I’ve made this black bean corn salad twice this week! Once as a side dish when I had dinner with the in-laws (served it with roasted chicken and couscous) and once as a healthy snack  for me to snack on throughout the week. Yep, this stuff is just THAT good…. and loaded with pretty vegetables!

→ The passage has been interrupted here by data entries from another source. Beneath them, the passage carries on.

Simulation summary

Formula & Space group & Case & observed & Method & Remark & Result \\
\hline
PdRuTi₄ & P4/mmm & (101)-oriented surface, thickness t = 11.7 Å & - & WC & - & work function 2.9 eV \\
NiAs-type AlP & - & As_Al defect, 1 of 18 replaced & - & WC & doubtful: it includes the strain energy of another functional's geometry & energy of substitution 1.5 eV \\
AgS₂Y & P2/m & - & - & HISS & - & computed Eg 3.5 eV \\
KLaO2 & P63/mmc & Sr substituting for K, 1 in 8 & - & DFT-PBEsol & - & energy of substitution 0.2 eV \\
CuIn₂MnS₄ & I4̄2m & Zn_In defect, 1 of 8 replaced & - & vdW-DF2 & doubtful: the cells may differ in a second way, such as a distortion that only some of them made, so their differences needn't come from the stated change & density of electronic states g(E) within roughly 0.4 eV on either side of the Fermi level 0.269 states/eV per atom; near-EF spin polarization -48.00 %; M_tot per cell 18.64 Bohr magnetons \\
Cu2CdGeSSe3 & Cm & - & - & hybrid DFT (HSE06) & - & minimum nearest-neighbour distance 2.261 Å \\
GaNbZr & P4/nmm & neutral Ga_Zr defect, 24-atom supercell, referenced to the pure elements & - & DFT (r2SCAN) & - & energy of formation 2.0 eV \\
HfN₄TiZr₂ & P6̄m2 & (112̄0)-oriented surface, thickness t = 7.7 Å & - & hybrid DFT (HSE06) & doubtful: it includes the strain energy of another functional's geometry & specific surface energy 2.5 J/m2 \\
Al₃CoNi₃ & Imm2 & (100)-oriented surface, thickness t = 6.6 Å & - & DFT (r2SCAN) & - & near-EF spin polarization -33.02 %; largest atomic spin magnetic moment 1.886 Bohr magnetons \\
GaInNSb & Pmn2₁ & (100)-oriented surface, thickness t = 7.6 Å & - & HISS & - & computed minimum direct band gap 1.822 eV \\
AlHf₄P & I422 & Ti_Hf defect, 1 of 16 replaced & - & HSEsol & - & density of electronic states g(E) within roughly 0.4 eV on either side of the Fermi level 0.321 states/eV per atom \\
BiInMg & F4̄3m & neutral In_Mg defect, 24-atom supercell & - & DFT (r2SCAN) & - & computed energy gap between occupied and unoccupied states 0.000 eV \\
tetragonal perovskite HfO₃Sr & - & Ti_Hf defect, 1 of 6 replaced & undoped HfO3Sr (cubic perovskite, Pm-3m): band gap 6.1 eV & CAM-B3LYP & - & computed largest energy gap near the Fermi level 7.684 eV; computed energy gap between occupied and unoccupied states 7.684 eV \\
InLi₂Mg & Fm3̄m & (110)-oriented surface, thickness t = 9.4 Å & - & PET-OMAD-S (machine-learned potential) & - & specific surface energy 0.7 J/m2 \\
EuPt₂ & Fd3̄m & Ir_Pt defect, 1 of 16 replaced & - & hybrid DFT (HSE06) & doubtful & density of electronic states g(E) within roughly 0.4 eV on either side of the Fermi level 0.473 states/eV per atom \\
HfNb2Si2 & P4/mbm & - & - & HISS+SOC & - & density of electronic states g(E) within roughly 0.2 eV on either side of the Fermi level 0.156 states/eV per atom \\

  • 11 oz sweet corn, drained (I use Mexican steamed canned corn or fresh grilled corn)
  • 15 oz black beans, rinsed & drained (l used Bush low-sodium canned black beans)
  • 1 green bell pepper, diced
  • 1 red bell pepper, diced
  • 1 small red onion, diced
  • 1 pint grape tomatoes, diced
  • 2-3 cloves garlic, minced
  • 2-3 Tablespoons fresh cilantro, chopped
  • 1 avocado, diced (optional)
  • 1½ Tablespoon fresh lime juice
  • ½ teaspoon olive oil
  • 1 teaspoon chili powder (can add more)
  • 1 teaspoon salt
  • Pinch of cumin


  1. Add beans and vegetables to a large bowl.
  2. Stir to combine.
  3. Mix the chili lime dressing ingredients together in a small bowl.
  4. Add dressing to salad.
  5. Toss to combine.
  6. Refrigerate for at least an hour.
  7. Serve.
  8. (Add diced avocado drizzles with lime juice before serving if desired.)


~TIPS~ Flavors will intensify as it sits! Use grilled corn for a smokey taste Serve as an appetizer with tortilla chips, placed on top of grilled meats, or as a side dish instead of a salad.